Brief 1
List every name that stands in double curly braces in the query string of the condusco overview.
Brief 2
Explain in one or two sentences why, according to the condusco overview, queries can be templated with a library in data pipelines that primarily run SQL queries.

Excerpt
**********
Query-Driven Pipeline Execution and Query Templates.
condusco
Overview
condusco lets you run a function iteratively, passing it the rows of a dataframe or the results of a query.
We call the functions condusco runs pipelines, and define a pipeline as a function that accepts a list of parameters and run a series of customized commands based on the values of the parameters.
The most common use case for condusco are data pipelines. For data pipelines that primarily run SQL queries, we can template queries with a library (ie. whisker), so that parametrized values are separated from the query logic. We can then render the query with the appropriate values:
parameters <- source("params.R")
#define a pipeline
pipeline <- function(parameters){
query <- "SELECT * FROM {{dataset}}.{{table_prefix}}_results LIMIT {{limit_size}}"
query_with_params <- whisker.render(query, parameters)
run_query(query_with_params)
}
# run the pipeline with the parameters in 'params.R'
pipeline(parameters)
**********
Supplied material

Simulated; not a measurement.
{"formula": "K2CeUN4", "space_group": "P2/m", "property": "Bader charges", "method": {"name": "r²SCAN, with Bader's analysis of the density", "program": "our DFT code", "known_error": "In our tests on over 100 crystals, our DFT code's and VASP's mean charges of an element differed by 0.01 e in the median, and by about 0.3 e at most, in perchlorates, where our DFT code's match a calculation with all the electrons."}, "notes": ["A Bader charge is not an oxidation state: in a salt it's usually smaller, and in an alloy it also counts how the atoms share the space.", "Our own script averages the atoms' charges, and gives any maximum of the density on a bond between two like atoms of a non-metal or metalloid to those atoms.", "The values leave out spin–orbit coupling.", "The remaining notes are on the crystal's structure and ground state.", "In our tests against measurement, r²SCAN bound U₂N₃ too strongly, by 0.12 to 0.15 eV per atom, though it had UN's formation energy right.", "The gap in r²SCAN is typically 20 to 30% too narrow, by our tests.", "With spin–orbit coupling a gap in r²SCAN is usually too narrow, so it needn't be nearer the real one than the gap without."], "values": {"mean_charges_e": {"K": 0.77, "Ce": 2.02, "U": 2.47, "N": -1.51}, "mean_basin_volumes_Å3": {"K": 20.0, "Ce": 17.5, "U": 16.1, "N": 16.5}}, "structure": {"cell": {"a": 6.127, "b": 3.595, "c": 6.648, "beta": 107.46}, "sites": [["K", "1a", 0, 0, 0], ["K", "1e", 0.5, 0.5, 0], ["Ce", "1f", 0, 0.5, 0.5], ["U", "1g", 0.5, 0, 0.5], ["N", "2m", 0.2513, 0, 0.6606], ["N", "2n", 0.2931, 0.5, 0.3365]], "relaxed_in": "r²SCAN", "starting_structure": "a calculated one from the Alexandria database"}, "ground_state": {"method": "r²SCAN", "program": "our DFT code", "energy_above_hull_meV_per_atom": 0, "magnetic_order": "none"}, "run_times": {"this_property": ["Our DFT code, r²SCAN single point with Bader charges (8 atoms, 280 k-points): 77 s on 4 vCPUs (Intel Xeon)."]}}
**********
Response area 1
- dataset
- table_prefix
- limit_size

Response area 2
Templating keeps the parametrized values separate from the query logic. The query can then be rendered with the appropriate values.